Many Australians are following the rematch in the 2024 US presidential election between Donald Trump and Joe Biden. Trump’s reality TV approach to politics makes it hard to avert one’s eyes, with onlookers concerned about the consequences for Australia. But regardless of whether Trump or Biden wins the presidency, the party that controls the US Congress will influence foreign policy. The president may lead, but Congress can impede.
Parties in the US Congress have razor-thin margins separating them, and the elections could give either of them power with just a small shift of seats. The Democrats control the Senate 51–49. In the House, Republicans control the 435-seat chamber by just two seats. With the country so polarised, it is doubtful there will be a sizeable swing in seats that would give either party a mandate. But all it takes for power to shift is a few thousand votes in some states and districts.
Here is why those votes will matter. Under the US Constitution, Congress has considerable authority to push back against a president, which typically happens when a rival party controls a chamber. For Australia, the US Senate will be especially important given its role in foreign policy debates, including presidential appointments like the Secretary of State and approval of treaties (last year, Congress passed legislation that prohibits any president from withdrawing from NATO without the approval of two-thirds of the US Senate). The US House weighs in heavily on defence spending, foreign aid and trade agreements. Many decisions by these chambers have implications for US allies. If Republicans run the table and win control of the White House and both chambers of Congress, radical policy change affecting Australia is still unlikely, but it is bound to introduce uncertainty in US foreign affairs, which has its own implications.

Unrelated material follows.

First-principles data

formula  space group  functional  result
O8 Sn1 Sr6  Fm-3m, no. 225  DFT (r2SCAN)  rms displacement along one axis at 0 K (Sr) 0.040 Å; rms displacement along one axis at 0 K (Sn) 0.031 Å; rms displacement along one axis at 0 K (O) 0.058 Å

What about AUKUS? Australians have committed themselves to a big financial and geopolitical investment with the trilateral partnership. Will the US Congress hold up its end of the bargain under new leadership? While any international deal holds risks, I think so. There appears to be more bipartisan consensus about security perils in the Pacific compared to Europe’s threat from Russia. Trump has no special animus towards Australia (like he does Europe), and while he’s not very strategic, he is transactional. This deal appears to benefit US domestic workers and the defence industry. Trump will get pushback from Congress if he tries to renege, especially if the Democrats have control. Republicans will push back too, if the replacement for the retiring Republican leader in the Senate, Mitch McConnell, is from the same hawkish wing of the party. Keep in mind that the National Defense Authorization Act, which approved AUKUS, passed with significant bipartisan support except for the ideological fringes of both parties. The centre still holds on foreign policy in Congress.
So, who is likely to win control of these chambers? They are as hard to predict as the presidency. The Republicans probably have an advantage in the Senate because the Democrats are trying to protect more incumbents in highly competitive states. And three states are complete toss-ups: rust-belt Ohio, mountain-rural Montana, and western-sunbelt Arizona. All three Republican candidates have earned the MAGA label from Trump — meaning they support his brand of America First, election-denying populism. In two of those states, Ohio and Montana, the Democratic incumbents have defied gravity in previous elections by winning in states dominated by Republican voters. It is far from clear they can pull that off again.
Over in the House, it is a somewhat different story with Democrats feeling like they have a decent shot of taking control. The seat margin favouring House Republicans gets smaller with each retirement of a disillusioned moderate Republican. Democrats and Republicans are defending roughly an equal number of toss-up seats, about ten each. Keep your eyes on California and New York. The good news for Democrats is that many toss-ups occupied by Republicans are in these two blue states with “crossover” districts (which vote for president of one party and House for the other). In an era of party polarisation, crossover districts are a vanishing breed. And Democrats certainly hope so in these districts, which will be lavished with millions in campaign funds to sway a few thousand, or maybe a few hundred, voters.
House Democrats are typically at a disadvantage because of how local districts get drawn, and this election will be no different. But the House Republicans appear to be knee-capping themselves, looking like the chaos party with a radical faction, called the Freedom Caucus, pushing to depose its leaders, block funding for Ukraine, and shut down the government by refusing to approve budgets. The current Speaker, an evangelical Republican from Louisiana, is inexperienced and holding on by his fingernails. While gerrymandered districts give a slight edge to Republicans, if the party allows its most conservative factions to push hard on issues like abortion they will suffer in the suburban districts with moderate women voters.
So, the Democrats have a decent shot at re-taking the House, even if Trump wins. But bets are off if Trump expands his lead over Biden as the election nears, which would indicate a surge in Republican voters. I don’t expect that to happen. The election is likely to be a nail-biter with an evenly divided electorate staying loyal to their party, even if they don’t like the candidates. And in a close election for control of each office — president, Senate, and House — there are good odds of a divided government, which means the United States may drift but won’t fundamentally change its relationships with allies like Australia. That may be the best news to offer during a time of rancorous disunity in the United States.